A simple question — "Should Scotland be an independent country?" — caused an unprecedented political awakening in England's northern neighbor and put the entire United Kingdom on a knife edge.

by Sally Hayden
Dec 23 2014, 10:05am

Image via VICE News

Check out more of the 2014 VICE News Awards here. 

After two years of preparation and anticipation, Scotland's attempt to democratically leave the United Kingdom ended in a jumble of quiet relief and dashed hopes when the country's independence referendum failed to gain a majority vote.

"Should Scotland be an independent country?"

That simply stated question caused an unprecedented political awakening in a country that has traditionally had a lower turnout for elections than the rest of the United Kingdom.

A record 97 percent of Scotland's 5.2 million residents registered to vote, and an equally remarkable 85 percent of them made it to the polls.

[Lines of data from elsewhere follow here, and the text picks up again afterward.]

{"compound": "Ir_Zr substitutional defect in amorphous ZrB2", "system": "site-averaged", "method": "PBEsol on r²SCAN geometries", "remark": "not checked against measurements; a learned potential made the glass; some hops don't start from their lowest state; sites were chosen for an easy hop of the host's atom", "energy barrier for hopping into an adjacent Zr vacancy [eV]": 1.53}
ScRh2Pt2In3 (Cm, #8) by PET-OMat-S (machine-learned potential) -> energy of mixing ΔE_mix (reference states: ScRh4In3 and ScPt4In3, both in space group R-3m) 5.499 meV per atom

G₀W₀@r²SCAN + r²SCAN relaxation energies predicts that zinc replacing calcium (ZnCa) in α-calcium difluoride (remark: the host's gap may be too narrow; the carriers probably lie mostly on the host's atoms; not converged with the cell's size; not checked against measurements) has an ε(0/−2) − E_v of 9.34 eV.
RPBE on r²SCAN geometries predicts that nickel diffusing by the vacancy mechanism in tungsten monocarbide (WC) (space group P-6m2, hexagonal) (occupying the C lattice site, associated with a missing C atom) (remark: not checked against measurements; activation energies built on it missed their lab check) has an in-plane migration barrier, (001) plane of 2.34 eV, an E_m (3D), upper bound of 4.40 eV and an E_saddle,max (solute hops) − E_min (solute–vacancy pair) of 0.14 eV.
r2SCAN meta-GGA gives a Ga atom (bonded to 5 O; 2.92 Å from the defect) at interstitial H (charge -1; as H on metal; nearest metals Ga at 1.5 Å, Ga at 2.7 Å, Ga at 2.9 Å, Ga at 3.1 Å and Ga at 3.4 Å) in amorphous Ga2O3 (remark: not checked against measurements; a learned potential made the glass; usually not the lowest form at this charge; without the cell's charged background, about 0.2 eV higher per unit of positive charge; with the core hole its sign may differ) an initial-state Ga 1s binding energy relative to the average for gallium in the defect-free film of -0.13 eV and an initial-state chemical shift of the Ga 1s XPS binding energy from the same atom's defect-free value of 0.05 eV.
HSE06 hybrid DFT gives the zinc-hydrogen pair (Zn(Ga)–H(i)) in indium gallium zinc oxide (InGaZnO4) (space group P2/m, monoclinic) (cation-ordered supercell, global-minimum configuration found per charge state) (remark: not checked against measurements) a change in defect formation energy at -1.5% volumetric strain under hydrostatic deformation, charge state 0 of 114 meV, a change in defect formation energy at +1.5% volumetric strain under hydrostatic deformation, charge state 0 of -114 meV, a ΔE_form (-2% biaxial strain, (001) plane, q = 0) of 15 meV, a ΔE_form (+2% biaxial strain, (001) plane, q = 0) of 15 meV, a change in defect formation energy at -1% strain under uniaxial stress along [100], charge state 0 of 4 meV and a change in defect formation energy at +1% strain under uniaxial stress along [100], charge state 0 of -4 meV.
r²SCAN-D4//ωB97X-D3(BJ) gives the gas-phase electron-impact dissociative ionization MoCl5(OH) + e⁻ → Cl⁺ + MoCl4(OH) + 2e⁻ (remark: not checked against measurements) a thermodynamic threshold (T = 0 K) of 14.67 eV.
rev-vdW-DF2 predicts that N(CH3)3 overlayer on Mo(110) (surface cell area 1.12 nm²) has a work function Φ at 3.6 nm⁻² of 2.55 eV and a Δq_Bader per adsorbate (mean, negative for electron gain) at 3.6 nm⁻² of -0.09 e.
LAK on r²SCAN geometries predicts that an In atom (bonded to 5 O and 1 H; to 6 O without the defect; 1.92 Å from the defect) at interstitial H (charge -1; as H on metal; nearest metals Zn at 1.6 Å, In at 1.9 Å, Ga at 2.8 Å, In at 2.9 Å and In at 2.9 Å) in amorphous mixed oxide of indium, gallium and zinc in the atomic proportions 1:2:1 (remark: such values missed their lab check, which had only other elements; a learned potential made the glass; usually not the lowest form at this charge) has a ¹¹⁵In NQCC (C_Q) of 109 MHz.
B2GP-PLYP-D3(BJ)//ωB97X-D3(BJ) gives the gas-phase dissociation Rh(OMe) → Rh + OCH3 (remark: not checked against measurements; a ground state's spin is unsure; an atom's spin-orbit lowering may be too small) a bond cleavage energy at 0 K of 2.48 eV.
compound; space group; functional; modulus of elasticity in shear [GPa]; modulus of elasticity [GPa]
intermetallic Ca2Zn15Ga2; No. 166; DFT (r2SCAN); 53; 131
zirconium nickel boride (ZrNi5B2); No. 12; DFT (r2SCAN); 71; 191
tin antimonide (SnSb3); No. 166; DFT (r2SCAN); 18; 46
Cs3TeF; Pm-3m; r²SCAN+rVV10; 11; 29
cesium molybdenum telluride (Cs3Mo15Te17); No. 176; DFT (r2SCAN); 14; 35
TaRu2; Pnma; DFT (r2SCAN); 119; 313
mercury indium gallium selenide (HgInGaSe4); No. 82; r²SCAN+rVV10; 17; 44
PrCd2Sb; P4/mmm; r²SCAN+rVV10; 28; 73
ordered Ga0.875Al0.125As; No. 216; DFT (r2SCAN); 47; 117
Rb3BP2; No. 15; r²SCAN+rVV10; 9; 23
lithium lanthanum zinc carbide (LiLa8Zn7C8); No. 8; DFT (r2SCAN); 12; 35
Heusler LiAg2Sn; -; DFT (r2SCAN); 20; 55
intermetallic Li3Ca2; No. 166; DFT (r2SCAN); 5; 14
scandium zirconium nitride (Sc2ZrN3); No. 12; DFT (r2SCAN); 175; 418
strontium hafnium tin oxide (Sr24Hf5SnO36); No. 147; DFT (r2SCAN); 52; 132
vanadium tungsten molybdenum oxide (VW12Mo11O48); No. 65; r²SCAN+U; 100; 262
intermetallic La2Pd15Ag2; No. 166; DFT (r2SCAN); 39; 107
InSbO3; No. 33; DFT (r2SCAN); 37; 99
magnesium iridium arsenide (Mg4Ir7As6); No. 229; DFT (r2SCAN); 72; 190
Co3Ge2Si; No. 1; DFT (r2SCAN); 99; 254
intermetallic TiMnPt2; No. 123; DFT (r2SCAN); 88; 230
Tl2CdGeS4; I-42m; r²SCAN+rVV10; 14; 38
intermetallic SmMgAu; No. 189; DFT (r2SCAN); 23; 63
Ta4AlGe; I422; DFT (r2SCAN); 117; 294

DFT results

NbWGe4 (space group P4/mmm) (on the lattice of VWGe4) was studied in GGA-PBEsol, where its density of states within about 0.2 eV of the Fermi energy equals 0.279 states/eV per atom, its Drude ħω_p (rms average over x, y and z) equals 4.030 eV, its basal-plane Drude plasma energy ħω_p equals 4.571 eV, its c-axis Drude plasma frequency equals 2.634 eV, its direction-averaged ρλ equals 18.73 10⁻¹⁶ Ω m² and its product of resistivity and electron mean free path in the ab plane equals 14.63 10⁻¹⁶ Ω m².
Be1 Mg1 (space group Pmma, no. 51) was studied in r2SCAN+D4 (remark: doubtful: it includes the strain energy of another functional's geometry), where its mixing energy relative to Be and Mg in the P63/mmc structure equals 329.8 meV per atom.
Within GGA-PBEsol, B2 VRu (remark: without LO-TO splitting) is found to have a highest optical phonon frequency at Γ of 91 cm⁻¹.
Cd4 Se3 Te1 (space group Cm, no. 8) was studied in PET-OMAD-S (machine-learned potential), where its atomic volume equals 29.6 A^3/atom.
platinum dialuminide (space group Fm-3m, no. 225) (at the lattice parameters of PtSn2) was studied in GGA-PBEsol, where its calculated energy band gap equals 0.00 eV.
As measured, unstrained Sn (I41/amd) has an electron–phonon coupling constant of 0.71 (point-contact (transport-like) lambda, free-electron model, point-contact spectroscopy). As measured, unstrained Sn (tetragonal, I41/amd) has a resistivity of 9.9 μΩ cm (single crystal, in the basal plane, 293 K) and a resistivity of 13.3 μΩ cm (along c, 298 K). Within GGA-PBEsol, beta-tin (biaxial ε_∥ = +1%, (001) plane) is found to have a phonon-induced electrical resistivity parallel to the basal plane at 300 K of 8.909 μΩ·cm, a phonon-limited resistivity along the c axis at 300 K of 13.32 μΩ·cm, an EPC constant λ of 0.773 and a mean free path of electrons at 300 K of 8.855 nm.
SiSn (space group P-6m2) was studied in GW (G0W0 from PBE), where its calculated energy band gap equals 0.51 eV.
CsCl-type IrAl was studied in r²SCAN, where its atomic volume equals 13.4 A^3/atom.
As1 Ga1 P1 Sc1 (space group P3m1, no. 156) was studied in GGA-PBEsol, where its elastic constant C33 equals 83.20 GPa, its elastic constant C44 equals 7.17 GPa, its polycrystalline Poisson's ratio ν (Hill average) equals 0.411, its polycrystalline longitudinal sound velocity equals 4.671 km/s, its transverse wave speed c_T in a polycrystalline solid equals 1.812 km/s and its Θ_D (elastic) equals 211.3 K.
Experiment gives unstrained AgInO2 (3-layer polytype, R-3m) a = 3.276, c = 18.875 Å (powder X-ray diffraction). Within GGA-PBEsol, delafossite silver indium oxide (biaxial ε_∥ = +0.5%, (0001) plane) is found to have a length of lattice vector a of 3.291 Å, a lattice parameter c of 18.78 Å, a density of 7.203 g cm⁻³, a mean nearest-neighbour (NN) spacing of 2.093 Å, a minimum first-shell coordination distance d_min of Ag of 2.065 Å and a largest Ag–ligand distance in the first coordination shell of 2.065 Å.
CsCl-type YAu was studied in PET-OMAD-S (machine-learned potential), where its shear modulus (VRH average) equals 34.43 GPa, its Hill Young's modulus E_H equals 91.50 GPa, its elastic constant C11 equals 129.0 GPa, its elastic constant C12 equals 69.13 GPa, its elastic constant C44 equals 37.78 GPa and its polycrystalline Poisson's ratio ν (Hill average) equals 0.329.
Within GGA-PBE, TaGa2 (space group P6/mmm) is found to have a density of states within about 0.2 eV of the Fermi energy of 0.530 states/eV per atom and an avg. Fermi velocity v_F of 4.324 10⁵ m/s.
As measured, CsF (Fm-3m) has a band gap of 9.9 eV. Within r²SCAN, B1 cesium fluoride is found to have a calculated energy band gap of 6.11 eV.
AlB2-type scandium diboride was studied in r²SCAN, where its density of states within about 0.2 eV of the Fermi energy equals 0.281 states/eV per atom, its avg. Fermi velocity v_F equals 6.307 10⁵ m/s, its Drude ħω_p (rms average over x, y and z) equals 5.566 eV, its basal-plane Drude plasma energy ħω_p equals 5.702 eV, its c-axis Drude plasma frequency equals 5.284 eV and its direction-averaged ρλ equals 10.62 10⁻¹⁶ Ω m².
cubic rhenium trioxide (biaxial ε_∥ = -2%, (111) plane) was studied in AM05, where its avg. Fermi velocity v_F equals 8.990 10⁵ m/s, its strain energy equals 10.53 meV per atom and its mean in-plane stress σ_∥ (positive = tensile) equals -6.356 GPa.
Within GGA-PBEsol, C1 Hf1 O1 Zr1 (space group P3m1, no. 156) is found to have a B_0 of 218 GPa.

Simulation summary

- Hg2ZnTe3 (P3m1): HSE12s computed Eg (direct) 0.533 eV
- S3SeSnZr (Cm, monoclinic), 2D sheet, 1-layer: HSE06+D3 computed Eg (direct) 1.661 eV
- I2In(001) surface (Pnna, orthorhombic), 5.5 Å thick film: HSE06 computed Eg (direct) 3.167 eV
- AuSbSr2(110) surface (Fm-3m, cubic), 11.0 Å thick film: HSE06 computed Eg (direct) 0.916 eV
- BeS2Zn(100) surface (Pmn21, orthorhombic), 10.8 Å thick film: SCAN computed Eg (direct) 3.598 eV
- NaSe(11-20) surface (P63/mmc, hexagonal), 11.6 Å thick film: PBEsol computed Eg (direct) 0.644 eV
- AlGa2Sb3(100) surface (Cmc21, orthorhombic), 19.4 Å thick film: HSEsol computed Eg (direct) 1.367 eV
- HSe2Ta (R3m, rhombohedral), 2D sheet, 3L: HSE06+D3 computed Eg (direct) 2.840 eV
- MgO3Ti (P-1, triclinic): r²SCAN computed Eg (direct) 4.033 eV; vs experimental value: MgO3Ti (geikielite, R-3): band gap = 3.7 eV
- CsHO (Pnma), (100) surface, 11.0 Å film: HSE06 computed Eg (direct) 3.935 eV
- Mg2Pb3S4Se(11-20) surface (R-3m, rhombohedral), 8.0 Å thick film: PBEsol (remark: doubtful: the cells may differ in a second way, such as a distortion that only some of them made, so their differences needn't come from the stated change) computed Eg (direct) 1.623 eV
- I2RbTl(10-10) surface (R-3m, rhombohedral), 8.7 Å thick film: r²SCAN computed Eg (direct) 2.968 eV
- AcOPZn(100) surface (P4/nmm, tetragonal), 6.1 Å thick film: HSE06 computed Eg (direct) 1.525 eV
- CoH3Sc(100) surface (Cmcm, orthorhombic), 6.9 Å thick film: HSE06 computed Eg (direct) 0.678 eV
- Cl2CuLi4N(100) surface (Immm, orthorhombic), 9.0 Å thick film: HSEsol computed Eg (direct) 0.598 eV
- BeTl2SiTe4, (100) film, about 8 Å thick (on the ordered crystal's own axes): PBEsol computed Eg (direct) 0.605 eV
- Br3CsPb(100) surface (Cmcm, orthorhombic), 8.9 Å thick film: HSE06 computed Eg (direct) 3.576 eV
- Ga6SSe3Te2 (Cm, monoclinic): HSE06+D3(BJ) computed Eg (direct) 2.035 eV
- CsNaTe (P4/nmm), (100) surface, 7.9 Å film: HSE06 computed Eg (direct) 2.299 eV
- Ba2BrInO3 (P4/nmm, tetragonal): N12-SX computed Eg (direct) 3.913 eV
- F5InTi (Imm2, orthorhombic): HSE06 computed Eg (direct) 2.973 eV, directional harmonic mean hole mass ⟨1/mh*⟩⁻¹ 0.910 m_e
- TiWO5 (Cm), (010) surface, 5.7 Å film: HSE06 computed Eg (direct) 3.758 eV
- CaO3Ti (R-3, rhombohedral): r2SCAN+rVV10 computed Eg (direct) 4.163 eV; vs experimental value: CaO3Ti (orthorhombic perovskite, Pnma): smallest direct gap = 3.5 eV (Gamma-Gamma, approximate)
- PdS6Ti2 (P-1, triclinic), 2D sheet, 3L: HSE12 computed Eg (direct) 1.638 eV
- As2STe2 (R-3m, rhombohedral), 2D sheet, 1-layer: HSE12s computed Eg (direct) 1.432 eV, directional harmonic mean hole mass ⟨1/mh*⟩⁻¹ 0.352 m_e
- LiZrRhSn (F-43m), (110) surface, 9.0 Å film: HSE06 computed Eg (direct) 0.285 eV
- Cs2SnCl3Br (I4mm), (100) surface, 13.7 Å film: HSE06 computed Eg (direct) 2.617 eV
- AgCuHgSiS4 (I-4), (100) surface, 8.3 Å film: HSEsol computed Eg (direct) 0.674 eV
- Br3Cs(11-20) surface (R-3m, rhombohedral), 6.4 Å thick film: HSE06 computed Eg (direct) 3.396 eV
- AgLaSe3Sr(001) surface (P21/m, monoclinic), 9.7 Å thick film: PBEsol computed Eg (direct) 1.211 eV
- AlSbTe3(010) surface (P21/m, monoclinic), 4.0 Å thick film: HSE12s computed Eg (direct) 2.267 eV
- Ca2Ge3O8 (C2/m): HSE06 computed Eg (direct) 5.410 eV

Just 64 percent of Scottish voters cast ballots in the 2010 British general election.

All sectors of Scottish society wanted a say in the vote. Two prisoners mounted a legal challenge for the right to cast ballots, arguing the significance of the outcome warranted their participation. The inmates lost their case, but the voting age was lowered from 18 to 16 for the referendum. Some teenagers told VICE News the referendum was all anyone spoke about at school in the days leading up to the vote.

Yes or no? Scotland goes to the polls for a historic independence vote that could shatter Great Britain. Read more here.

As the margin tightened between the yes and no camps, leaders at Westminster reached a state of frenzied anxiety.

"It's a momentous decision: there will be no going back," British Prime Minister David Cameron wrote in an emotional plea in the Daily Mail.

The Queen delivered a carefully crafted statement outside a Sunday church service in Aberdeenshire, Scotland, stating simply that voters should "think very carefully about the future."

The leaders of the UK's three main political parties came together to deliver "The Vow," a promise of further devolution and increased independence for Scotland.

On judgment day — September 18 — more than 2,600 polling stations were open from 7am until 10pm.

As the results trickled in, anticipation turned to resignation in the pubs and venues where pro-independence Scottish voters had gathered to await the outcome.

When the final verdict was announced, it became clear that the silent majority had spoken: 55 percent of the country voted to stay in the union.

"Now the debate has been settled for a generation," Cameron said in a speech the following day. "There can be no disputes, no reruns — we have heard the settled will of the Scottish people."

He also noted that the referendum "electrified politics in Scotland."

The Queen acknowledged that there would "be strong feelings and contrasting emotions," after the vote, but said "we should remember that despite the range of views that have been expressed, we have in common an enduring love of Scotland, which is one of the things that helps to unite us all.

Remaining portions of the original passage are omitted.